SUPPLIED TEXT
Technical Report Template
This document provides a guide to writing technical reports about model training. This document provides a suggested format and examples (given in italics) for each section. Note that the examples are only examples and are not necessarily accurate. Following this guide will help to ensure that technical reports are uniform and easy to read and understand quickly.
General Guidelines:
- Always be as brief as possible. Technical reports should be short and easy to read.
- Always be as simple as possible. Technical reports should make sense even non-technical readers.
- Always include visualizations. Graphs are faster and easier to read than tables of numbers.
- Whenever possible include hyperlinks to additional information.
- Investigate one question at a time (Which architecture is best?), and clearly separate results and discussions for separate questions.
A good technical report should include the following:
Summary
This section should provide a summary of the report that is no longer than a paragraph. The summary should include only the most important details and provide the key results and decision recommendations. Whenever possible, the cost of training runs should be included in this section. The summary should include the following:
- Description
- Costs
- Results
- Recommendations
Example
Description: This report describes model training for initial architecture selection for an automatic speech recognition model to transcribe audio of Garchen Rinpoche for the Garchen Archive project.

WORK INSTRUCTIONS
According to the technical report template, what is the maximum length of the summary section?

DATASET EXTRACT

{"compound": "TiFe2In", "space_group": "P4/mmm, no. 123", "method": "DFT-PBEsol", "mean density of states in a window of roughly ±0.2 eV centred on E_F [states/eV per atom]": 1.047, "average band velocity magnitude at E_F [10⁵ m/s]": 1.722, "DOS spin polarization near E_F [%]": -71.91, "shear modulus (VRH average) [GPa]": 89.74, "isotropic Young's modulus in the Voigt–Reuss–Hill (VRH) scheme [GPa]": 229.9, "stiffness matrix element C11 [GPa]": 279.8}
{"compound": "TaPt2S4Te2", "space_group": "C2/m", "system": "+4.5% biaxial strain in the (001) plane", "method": "hybrid DFT (HSE06)", "remark": "doubtful: the run may have ended in a false, metastable or unconverged electronic or spin state", "mean density of states in a window of roughly ±0.2 eV centred on E_F [states/eV per atom]": 0.282}
{"compound": "palladium monotelluride (PdTe)", "space_group": "F-43m, no. 216", "method": "optB88-vdW", "mean density of states in a window of roughly ±0.2 eV centred on E_F [states/eV per atom]": 0.909, "shear modulus (VRH average) [GPa]": 1.47, "isotropic Young's modulus in the Voigt–Reuss–Hill (VRH) scheme [GPa]": 4.38, "energy relative to the P63/mmc phase [meV per atom]": 232.0, "ν_VRH": 0.489, "aggregate compressional wave velocity V_P [km s⁻¹]": 3.149}
{"compound": "W2AlC", "space_group": "P63/mmc, no. 194", "system": "sheared by +1.12% between the [11-20] and [0001] axes", "method": "DFT (r2SCAN)", "mean density of states in a window of roughly ±0.2 eV centred on E_F [states/eV per atom]": 0.601, "strain energy [meV per atom]": 0.730, "shear stress [GPa]": 1.588}
{"compound": "Fe5Co2Pt2Ni", "space_group": "P4mm", "method": "DFT-PBEsol", "mean density of states in a window of roughly ±0.2 eV centred on E_F [states/eV per atom]": 0.839, "DOS spin polarization near E_F [%]": -57.67, "largest local spin magnetic moment μ_spin [μ_B]": 2.864}
{"compound": "uranium nitride bromide (UNBr)", "space_group": "P4/nmm, no. 129", "method": "rVV10", "remark": "doubtful", "mean density of states in a window of roughly ±0.2 eV centred on E_F [states/eV per atom]": 1.185, "DOS spin polarization near E_F [%]": 100}
{"compound": "AsTe", "space_group": "Fm-3m, no. 225", "system": "+1% uniaxial strain parallel to [001]", "method": "PBEsol+SOC", "mean density of states in a window of roughly ±0.2 eV centred on E_F [states/eV per atom]": 0.509, "average band velocity magnitude at E_F [10⁵ m/s]": 15.02, "strain energy [meV per atom]": 1.039, "uniaxial stress σ (positive in tension) [GPa]": 1.331}
{"compound": "4H-Ag", "space_group": "P63/mmc", "system": "+2% uniaxial strain along [11-20], other dimensions held", "method": "DFT (r2SCAN)", "mean density of states in a window of roughly ±0.2 eV centred on E_F [states/eV per atom]": 0.267, "average band velocity magnitude at E_F [10⁵ m/s]": 14.33, "strain energy [meV per atom]": 2.410, "uniaxial stress σ (positive in tension) [GPa]": 2.451}
{"compound": "FePd4Ni4", "space_group": "I4/mmm, no. 139", "system": "(110) in-plane biaxial strain of -3%", "method": "DFT-PBEsol", "mean density of states in a window of roughly ±0.2 eV centred on E_F [states/eV per atom]": 1.044, "DOS spin polarization near E_F [%]": -65.33, "largest local spin magnetic moment μ_spin [μ_B]": 3.047, "strain energy [meV per atom]": 19.36, "average in-plane normal stress (+ tensile, − compressive) [GPa]": -8.686}
{"compound": "Mo2SnSe6", "space_group": "Cm, no. 8", "method": "DFT (LDA)", "mean density of states in a window of roughly ±0.2 eV centred on E_F [states/eV per atom]": 0.330}
{"compound": "In3S4", "space_group": "Cmmm", "system": "on the lattice of Sc3S4", "method": "LDA+SOC", "mean density of states in a window of roughly ±0.2 eV centred on E_F [states/eV per atom]": 0.128}
{"compound": "SnV2S5Te", "space_group": "P3m1", "method": "MS2", "mean density of states in a window of roughly ±0.2 eV centred on E_F [states/eV per atom]": 0.124, "DOS spin polarization near E_F [%]": 70.67, "largest local spin magnetic moment μ_spin [μ_B]": 1.200}
{"compound": "Zr2Fe2Cu", "space_group": "C2/c, no. 15", "method": "DFT (r2SCAN)", "mean density of states in a window of roughly ±0.2 eV centred on E_F [states/eV per atom]": 0.953}
{"compound": "Ti2WCu6", "space_group": "P6/mmm, no. 191", "system": "under an applied pressure of 4.5 GPa", "method": "revTPSS", "mean density of states in a window of roughly ±0.2 eV centred on E_F [states/eV per atom]": 0.356}
{"compound": "Nb5Cd2", "space_group": "I4/mmm, no. 139", "method": "DFT (r2SCAN)", "mean density of states in a window of roughly ±0.2 eV centred on E_F [states/eV per atom]": 0.804}
{"compound": "TaSnS3Se", "space_group": "Pm, no. 6", "method": "r2SCAN+rVV10", "mean density of states in a window of roughly ±0.2 eV centred on E_F [states/eV per atom]": 0.392}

RESPONSE FOR THIS EXERCISE
One paragraph.